MLB.tv having trouble handling season opening demand

For some fans who subscribed to Major League Baseball's online package, watching the first games of the 2007 season was a study in aggravation.

If you're a real baseball fan, watching games online instead of on TV is one of the more frustrating uses of the Internet. But for some fans who subscribed to Major League Baseball's online package, watching the first games of the 2007 season was a study in aggravation.

In the wake of MLB's exclusive deal with DirecTV--in which the season-long Extra Innings package is available only on that one satellite network, rather than on any number of cable networks--many hard-core fans have had little choice but to turn to the Internet to get access to the wide selection of teams and games available through Extra Innings.

MLB should have expected that larger than usual numbers of fans would be choosing to watch the games via its Internet service, and yet, according to some fans, that service was bogged down for at least the first couple days of the season, which started Sunday night.

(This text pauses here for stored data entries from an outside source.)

HSE06 hybrid DFT run on MoAg (Amm2, no. 38) finished: theoretical E_gap = 0.00 eV
BLYP run on SrCa2Au (P4mm, no. 99) finished: in-plane ρλ product = 20.48 10⁻¹⁶ Ω m², ρλ along the c-axis = 20.33 10⁻¹⁶ Ω m²
PET-OMat-S (machine-learned potential) run on TaCu2 (P63/mmc, no. 194) finished: formation enthalpy = 0.23 eV per atom
HSE06 hybrid DFT run on ordered KVBr2.5Cl0.5 (Amm2, no. 38) (remark: not the ground state; without LO-TO splitting) finished: highest phonon wavenumber at q = 0 (without LO–TO splitting) = 294 1/cm
rSCAN run on Li3Au4Zn (P4/mmm, no. 123) (remark: doubtful: it includes the strain energy of another functional's geometry) finished: formation enthalpy = -0.46 eV per atom
HSE06 hybrid DFT run on YPd (Cmcm) finished: lowest zone-center optical phonon frequency (negative if imaginary) = 91.09 1/cm
r2SCAN meta-GGA run on Cd3Pt4In (I4/mmm, no. 139) (remark: without LO-TO splitting) finished: highest phonon wavenumber at q = 0 (without LO–TO splitting) = 179 1/cm
DFT-LDA run on PbGe5P6 (Cm, no. 8) finished: electronic density of states near the Fermi level (within about 0.4 eV) = 0.112 states/eV per atom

r2SCAN shifted to the HSE06 gap predicts that Ga1 Li1 O8 W2 (P2/c) has an onset of direct absorption at 1 per μm of 4.75 eV, a calculated onset above band gap of 0.04 eV, an onset of direct absorption at 10 per μm of 4.92 eV, a direct absorption at 589 nm of 0.00 per μm and an efficiency of an ideal solar cell 0.5 μm thick by direct absorption of 0.0 %.
r2SCAN+U predicts that Br6 Ce2 K1 (C2/m) has an electron mass (along b) of 4.9 m_e and an electron mass (along a) of 13 m_e.
r2SCAN+U gives Ba4CeMn3O12 (R-3m) a nearest neighbours (Mn–O) of 1.86 Å, a nearest neighbours (Ce–O) of 2.21 Å and a nearest neighbours (Ba–O) of 2.82 Å.
DFT (r2SCAN) predicts that Co5 Ni1 (Amm2) has a bulk modulus of 227 GPa.
r2SCAN+rVV10 predicts that C13H14N2O4S2 (P21) has an energy above hull of 219 meV/atom, a cohesive energy of 4.82 eV/atom and a density of 1.61 g/cm³.
r2SCAN+U predicts that MgNiPtO4 (Imma) has a mean Bader charge (Mg) of 1.75 e, a mean Bader charge (Ni) of 1.32 e, a mean Bader charge (Pt) of 1.59 e and a mean Bader charge (O) of -1.17 e.
r2SCAN+rVV10 predicts that As3 Pt1 Te4 Y8 (R-3m) has a states at Fermi level with spin-orbit coupling of 0.46 per eV per atom.
DFT (r2SCAN) predicts that Ag1 F6 Sr1 Zn1 (C2/c) has an energy above hull of 69 meV/atom, a cohesive energy of 3.93 eV/atom and a density of 4.51 g/cm³.
DFT (r2SCAN) predicts that Ag5Ge2O6 (P-31m) has a mean Bader basin volume (Ag) of 15.9 Å³, a mean Bader basin volume (Ge) of 6.8 Å³ and a mean Bader basin volume (O) of 11.5 Å³.
r2SCAN+rVV10 shifted to the HSE06 gap predicts that Ag1 Ce1 Cs1 S3 (Cmcm) has a refractive index at long wavelengths of 2.45, an electronic permittivity of 6.00, a refractive index at 589 nm of 3.01, a birefringence at long wavelengths of 0.340, a birefringence at 589 nm of 0.953 and an onset of direct absorption at 1 per μm of 2.07 eV.
DFT (r2SCAN) predicts that Ir4Ga3Al (P4/mmm) has a mean Bader charge (Ir) of -1.23 e, a mean Bader charge (Ga) of 0.88 e and a mean Bader charge (Al) of 2.28 e.
r2SCAN+rVV10 shifted to the HSE06 gap gives B2 Cs2 O6 Zr1 (R-3m) an onset of direct absorption at 1 per μm of 6.20 eV, a calculated onset above band gap of 1.01 eV, an onset of direct absorption at 10 per μm of 6.54 eV, a direct absorption at 589 nm of 0.00 per μm and an efficiency of an ideal solar cell 0.5 μm thick by direct absorption of 0.0 %.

According to one CNET News.com reader, Grant Gallicho, MLB.tv's system was overloaded with users wanting to see the games and as a result, the streaming video was slow and hard to watch.

"Did MLB.com adequately prepare for the totally predictable increase in server loads they would have this season," Gallicho asked rhetorically.

MLB.tv had not returned an e-mail by midafternoon Wednesday, and Gallicho reported that the streaming video was working properly. But he was clearly unhappy with MLB's inability to deal with what was certain to be a rush of new customers come Opening Day.

And he wasn't alone. A quick perusal of comments on the blog that MLB.tv had set up revealed that many others were having similar problems.

It's good that MLB was able to get things running properly by Wednesday, but the beginning of this story bespeaks an ongoing problem in the technology world of companies not being able to get ready for large influxes of would-be customers, even when a child could predict that they were coming. And that's a shame.